The Financial Times reports the Federal Energy Regulatory Commission, which is the U.S. electricity regulator, has subpoenaed JPMorgan Chase twice in the past three months.
Officials are investigating whether the bank manipulated power markets in California and the Midwest region. The group has also revealed the company may have inflated electricity costs by at least $73 million.
While the bank has provided few details, it did tell the Financial Times, “We believe we have complied in all respects with the law, as well as FERC rules and applicable tariffs, governing this market.”
This isn’t the first time the bank has been accused of neglecting clients and acting in its own interest.
Besides having reported a massive trading loss in recent months, the New York Times reports the bank also prioritized sales over clients’ needs when facing a serious slump in earnings during the onset of the 2008 financial crisis.
Brokers and financial advisors say the bank encouraged them to favor its own products, even if competitors offered superior options. The Times also found the bank exaggerated the possible returns offered by its products in marketing materials.
While JPMorgan Chase isn’t the only bank with an advisory business catering to mom-and-pop investors, it’s one of the few that sells funds it creates. Many of its peers have backed away from offering their own funds due to the perceived conflicts of interest.
In other news, JPMorgan Chase stock declined more than 2% at the end of last week after a published report said its loss could be far higher than first estimated.
The New York Times, citing an internal report at the bank, reports the loss could reach $9 billion, almost five times the original $2 billion publicized.
In a hearing before the House Financial Services Committee last week, Dimon was dismissive when asked if JPMorgan’s losses could total half a trillion or a trillion dollars.
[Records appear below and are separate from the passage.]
First-principles data

With DFT (r2SCAN), we obtain for tetragonal RhMnScSi2 in #119 a plasma frequency of 2.49 eV, a rms Fermi velocity of 3.31 ×10⁵ m/s, a resistivity times mean free path of 28.0 ×10⁻¹⁶ Ω m², a lowest plasma frequency of 2.38 eV, a highest plasma frequency of 2.69 eV and a resistivity times mean free path along best axis of 23.0 ×10⁻¹⁶ Ω m².
With DFT (r2SCAN), we obtain for orthorhombic InPt5Sc6 in #65 a shear modulus of 35.5 GPa, a Young's modulus of 97.6 GPa, a Poisson ratio of 0.37, a density of 10.2 g/cm³, a hydrostatic bulk modulus of 130 GPa and a universal anisotropy index of 0.54.
Calculations on tetragonal CoFe2Hf3 in #123 with DFT (r2SCAN) yield a calculated band gap of 0.00 eV.
Calculations on tetragonal Zn2CaSi2 in #129 with DFT (r2SCAN) yield a resistivity times mean free path along worst axis of 105 ×10⁻¹⁶ Ω m².
Calculations on orthorhombic ZnIrZr in #63 with DFT (r2SCAN) yield a states at Fermi level with spin-orbit coupling of 0.37 per eV per atom and a cohesive energy with spin-orbit coupling of 5.29 eV/atom.
Calculations on Pr2Co3Ge5 in Ibam with DFT (r2SCAN) yield a mean Bader basin volume (Pr) of 19.2 Å³, a mean Bader basin volume (Co) of 14.2 Å³ and a mean Bader basin volume (Ge) of 18.1 Å³.
With r2SCAN+rVV10, we obtain for monoclinic C6H8O6 in #4 an electrons per atom (filled shells, C 2p) of 2.3, a band centre from the valence band top (filled shells, C 2p) of -5.32 eV, an electrons per atom (filled shells, H 1s) of 0.6, a band centre from the valence band top (filled shells, H 1s) of -5.40 eV, an electrons per atom (filled shells, O 2p) of 4.6 and a band centre from the valence band top (filled shells, O 2p) of -3.55 eV.
With DFT (r2SCAN), we obtain for orthorhombic ZnFe6P4 in #38 an elastic constant (C44) of 96.3 GPa, an elastic constant (C55) of 75.6 GPa and an elastic constant (C66) of 69.2 GPa.
With DFT (r2SCAN), we obtain for monoclinic CuNi3 in #12 a calculated band gap of 0.00 eV.
In experiments on ZrSiO4 (I41/amd), the refractive index is 1.93 (zircon, at 589 nm, single value listed), the electronic permittivity is 3.84 (zircon, at optical frequencies, approximate) and the size of the birefringence is 0.055 (zircon, at 589 nm). With r2SCAN shifted to the HSE06 gap, we obtain for zircon (ZrSiO4) a refractive index at long wavelengths of 1.89, an electronic permittivity of 3.57, a refractive index at 589 nm of 1.91, a birefringence at long wavelengths of 0.058, a birefringence at 589 nm of 0.059 and a Abbe number of 51.
Calculations on rhombohedral Pu3CdRb4S8 in #166 with r2SCAN+rVV10 yield a magnetisation of 0.37 T and a spin polarisation at Fermi level of 100 %.
Calculations on hexagonal RuZrY in #189 with DFT (r2SCAN) yield a mean Bader basin volume (Y) of 16.4 Å³, a mean Bader basin volume (Zr) of 17.8 Å³ and a mean Bader basin volume (Ru) of 31.6 Å³.
With DFT (r2SCAN), we obtain for YAl2 in Fd-3m an absorption of a small sphere in water (400 to 700 nm) of 13 μm²/μm³ and an absorption of a small sphere in water (700 to 1350 nm) of 4.0 μm²/μm³.
With DFT (r2SCAN), we obtain for rhombohedral Ti3PdSe6 in #148 a wavelength (dip in reflectance) of 540 nm and a reflectance (dip in reflectance) of 34 %.
With r2SCAN+U, we obtain for GaMoO3 in C2/c a shear modulus of 42.4 GPa, a Young's modulus of 116 GPa, a Poisson ratio of 0.37, a density of 5.46 g/cm³, a hydrostatic bulk modulus of 148 GPa and a universal anisotropy index of 1.5.
With r2SCAN+rVV10 shifted to the HSE06 gap, we obtain for r-BS in #166 an onset of direct absorption at 1 per μm of 4.28 eV, a calculated onset above band gap of 1.33 eV, an onset of direct absorption at 10 per μm of 4.69 eV, a direct absorption at 589 nm of 0.00 per μm and an efficiency of an ideal solar cell 0.5 μm thick by direct absorption of 0.0 %.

He replied, “Not unless the Earth is hit by the moon.”
The company is expected to provide more detail when it reports its quarterly earnings July 13.
“The bottom line is the reputation of JPMorgan is hurt,” says Paul Miller Jr., an analyst for FBR Capital Markets & Co.
The loss has also heightened concerns about how much risk the biggest banks still pose to the U.S. financial system.
Read: Volcker Rule essential, for a Q&A about the risks associated with major banks and about JP Morgan’s loss, with CFA’s head of capital markets policy.
While Dimon avoided putting an exact number on the bank’s trading loss, he did say the company would have a solidly profitable quarter.